When I was a young girl, I was rather sickly, and often went to the doctor’s office for “shots.”.  My mother, helping me to get over the fear, would dangle a treat in front of me.  “After the doctor, we will stop and get…”  Ice cream, a toy, shopping excursion.  This tactic is beneficial in curtailing the dread of something painful by looking forward to something pleasant.  It is a practice I continue to this day.   I taught this to my children, and it is very effective.

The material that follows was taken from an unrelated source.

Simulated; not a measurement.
{"formula": "PdInSn", "space_group": "F-43m", "property": "optical response and colour of a metal", "method": {"name": "r²SCAN", "program": "dft", "known_error": "In our tests on 21 metals, its reflectance near 633 nm missed the measured one by 4 percentage points in the median, but by 19 to 28 in copper, TiN and AuAl₂, and in an earlier test by 38 in VN."}, "notes": ["The spectrum is that of independent particles, without local fields or spin–orbit coupling. The free electrons' damping isn't calculated, but taken as 0.1 eV. The transitions between bands are smeared by 0.1 eV, and their lifetimes, which would smooth peaks and dips, are left out.", "A reflectance is a flat surface's at normal incidence, and the colour is that of its mirror reflection in daylight. They and ε are means over polarisations. The film is free-standing and has that mean ε, and the sunlight is AM1.5G. The sphere is far smaller than the wavelength, and a value for a range is a mean over photon energy. The dip is the lowest clear local minimum from 390 to 750 nm, and its place is only rough.", "The lowest plasmon is taken as the first energy at which ε₁ rises through zero with an ε₂ under 2, or under 5 if that zero is sharp. The strongest peak of energy loss can lie far higher. Over 8 eV ε₁ often grazes zero, so the plasmon can be many eV wide, and another zero could have counted. Its energy hasn't been tested against measurement."], "structure": {"cell": {"a": 6.424}, "sites": [["Pd", "4a", 0, 0, 0], ["In", "4c", 0.25, 0.25, 0.25], ["Sn", "4d", 0.75, 0.75, 0.75]], "relaxed_in": "r²SCAN", "starting_structure": "a calculated one from the Alexandria database"}, "values": {"unscreened_plasma_energy_of_free_electrons_eV": 7.1, "lowest_plasmon_eV": 13.17, "interband_onset_eV": null, "reflectance_percent": {"450 nm": 76, "550 nm": 64, "633 nm": 55, "650 nm": 53}, "permittivity_at_633_nm": {"ε1": 3.7, "ε2": 25}, "dip_in_reflectance": {"wavelength_nm": 680, "reflectance_percent": 51}, "interband_ε2": {"0.5 eV": 26, "0.75 eV": 19, "1 eV": 17, "1.25 eV": 16, "1.5 eV": 15, "2 eV": 26, "3 eV": 7.5, "5 eV": 4.9}, "colour_CIELAB": {"L*": 84, "a*": -2, "b*": -10, "C*": 10}, "sunlight_absorbed_by_an_opaque_piece_percent": 31, "daylight_through_a_10_nm_film_percent": 14, "absorption_of_a_small_sphere_in_water_um2_per_um3": {"400 to 700 nm": 11, "700 to 1350 nm": 6.2}, "mean_interband_ε2_from_800_to_2500_nm": 18}, "ground_state": {"method": "r²SCAN", "program": "dft", "energy_above_hull_meV_per_atom": 0, "magnetic_order": "none"}, "notes_on_the_results": {"notes": ["The mean ε₁ first rises through zero at 1.77 eV, but with an ε₂ of 18 that is too damped to count as a plasmon. The lowest zero that is sharp, or has little loss, is the plasmon at 13.17 eV.", "Up to 8 eV, the mean ε₂ of the transitions between bands has local peaks of 29 at 2.2 eV and 6.4 at 6.4 eV. It is already over 1 at 0.3 eV, the lowest energy that is looked at, so no onset is given. A clear window, in which it stays under 1 just above the plasmon, is looked for only where the plasmon lies under 5 eV.", "Between 0.5 and 5 eV, a small sphere of it in water absorbs with its most prominent peak at 1.68 eV, where its cross-section for each volume is 11 μm² per μm³ and ε is −2.6 + 17i. By 5 eV that cross-section has risen further, to 90. The sphere's plasmon needs ε₁ near −3.5 and a small ε₂."]}, "run_times": {"this_property": ["r²SCAN single point with independent-particle optics (3 atoms, 1,024 k-points, 25 empty bands, k·p interpolation between the k-points): 56 s on 4 vCPUs (AMD EPYC)."]}}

Not a bad plan, but is it for the best?

For the last month or so, I have been using the God Soaked Life by Chris Webb as a devotional.  At the end of each chapter he includes a list of verses that we can use as a daily mediation.  How I came to this epiphany was from Hebrews 4:1-7, and with it the questions from the book: “Do you find it easy or difficult to live in today, in the present moment?  What helps you, and what prevents you?” (p. 125)

This brought me to the point of acknowledging my difficulty with the present.

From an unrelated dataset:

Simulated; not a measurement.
{"formula": "ZnSe", "space_group": "R3m", "property": "effective masses", "method": {"name": "r²SCAN without spin–orbit coupling or phonons, as the bare bands' conductivity masses, averaged over each edge's carriers at 300 K", "program": "The DFT code and BoltzTraP2 26.3.1", "known_error": "In our tests against HSE06 with spin–orbit coupling, r²SCAN's mean masses were 8% off for the electrons of 12 semiconductors and 13% off for the holes of nine, which were mostly too light."}, "notes": ["A carrier's mass is the harmonic mean over directions.", "The distance to the next band is the least at one k-point, among the states within 0.1 eV of the edge.", "Spin–orbit coupling splits a degenerate valence top, and can make the holes' density-of-states mass lighter.", "The remaining notes are on the crystal's structure and ground state.", "The gap in r²SCAN is typically 20 to 30% too narrow, by our tests."], "values": {"electron_mass_mₑ": 0.14, "electron_masses_by_direction_mₑ": {"in the ab plane": 0.14, "along c": 0.13}, "electron_density_of_states_mass_mₑ": 0.13, "effective_density_of_conduction_states_at_300_K_per_cm3": 1.2e+18, "conduction_bottom_at": "Γ", "distance_to_the_next_conduction_band_eV": 1.07, "hole_mass_mₑ": 0.91, "hole_masses_by_direction_mₑ": {"in the ab plane": 0.8, "along c": 1.3}, "hole_density_of_states_mass_mₑ": 1.5, "effective_density_of_valence_states_at_300_K_per_cm3": 4.8e+19, "valence_top_at": "Γ", "distance_to_the_next_valence_band_eV": 0.0}, "measured": ["Measured on ZnSe (F-43m): electron mass 0.16 m_e (298 K, density-of-states).", "Measured on ZnSe (F-43m): electron mass 0.13 m_e.", "Measured on ZnSe (phase not stated): electron mass 0.16 m_e (4.2 K, photoluminescence).", "Measured on ZnSe (zincblende, F-43m): electron mass 0.14 m_e (300 K).", "Measured on ZnSe (cubic, F-43m): electron mass 0.16 m_e.", "Measured on ZnSe (zincblende, F-43m): electron mass 0.17 m_e (300 K, density-of-states).", "Measured on ZnSe (zincblende, F-43m): hole mass 0.6 m_e (300 K).", "Measured on ZnSe (phase not stated): hole mass 0.6 m_e (300 K, zincblende and wurtzite not distinguished).", "Measured on ZnSe (zincblende, F-43m): hole mass 0.6 m_e.", "Measured on ZnSe (F-43m): hole mass 0.6 m_e (density-of-states)."], "structure": {"cell": {"a": 4.002, "c": 29.531}, "sites": [["Zn", "3a", 0, 0, 0], ["Zn", "3a", 0, 0, 0.2224], ["Zn", "3a", 0, 0, 0.4446], ["Se", "3a", 0, 0, 0.0833], ["Se", "3a", 0, 0, 0.3054], ["Se", "3a", 0, 0, 0.5279]], "relaxed_in": "r²SCAN", "starting_structure": "a calculated one from the Alexandria database"}, "ground_state": {"method": "r²SCAN", "program": "dft", "energy_above_hull_meV_per_atom": 0, "magnetic_order": "none"}, "notes_on_the_results": {"notes": ["Two bands meet at the valence top."]}, "run_times": {"this_property": ["r²SCAN single point with band energies, 4 runs (6 atoms, 100 k-points): from 15 s (bands at 74 k-points) to 21 s (bands at 153 k-points) on 4 vCPUs (AMD EPYC), summing to 67 s.", "r²SCAN single point with band energies, 2 runs (6 atoms, 100 k-points, bands at 320 k-points): 10 to 15 s each on 16 vCPUs (AMD EPYC).", "BoltzTraP2, band interpolation and Boltzmann transport (6 atoms, 5 bands, 344 irreducible k-points): 26 s on 4 vCPUs (AMD EPYC).", "Together these used 13 vCPU-minutes."]}}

Thus, I began a path of wondering, what does the Bible teach on Today?  Much of our Christian life is looking towards the future, i.e. living with God in heaven for all eternity.  It’s how we get through the rigors of living on this planet: the hope of heaven, living with God always.  And yet, we are constantly being reminded of living in the present.

James warns about not making plans, because we don’t know what will happen tomorrow.

Matthew says don’t worry about tomorrow, because today has enough trouble of its own.

Hebrews talks about encouraging each other to live in “today”, because sin is so prevalent in our “today,” we need to be alert.  And earlier in this book, the author says, don’t harden your hearts, but listen to God “today.”

It seems that living in the present is encouraged as being able to live fully in the life that God has given us.  Life in the present is His gift to us.

Since this discovery, I wondered how can I learn to live for today?  There must be practices that would inadvertently help me in this quest.  What would remind me that today is the day God has given me?

One of the first things I’ve begun doing in the morning, as I’m waking and deciding if I want to get out of bed, is saying the following verse:

This is the day that the Lord has made; let us rejoice and be glad in it. (Psalm 118:24 ESV)

Somehow this re-sets my mind.  My day becomes an intentional acknowledgement of God’s gift.  I am refocused on the present day, and not looking ahead to some vague future.

I’ve also decided to add a practice to the end of my day called the Examen.  The Examen is quite simple and requires a purposeful questioning at the end of each day.  There are actually only two questions, and they help us examine our day and bring to light what in our day created emotional reactions.  The questions may be something like this: What in my day brought me great joy?  What in my day took away my joy?  You may use variations of these questions, but the essence of the questions are:  what in our day gave us consolation, and what part of the day brought on desolation.

The uses of the Examen are many, but for my purposes it helps me look at my day, to review it, and allows me to acknowledge my day as being “Today.”

These two practices are really effortless but help to “re-boot” my mind towards present living instead of future living.  My hope is that in doing these practices over time, I will find myself living in the present, and in turn, will dissuade my escapism and my unrealistic imaginings of an undisturbed future.

I wonder how you would answer the questions that Chris Webb posed?  Do you find yourself living mainly in the past or future rather than in the gift of the present?

If you are like me and dwell somewhere other than in the present, may you find a way for yourself to help in living for “Today.”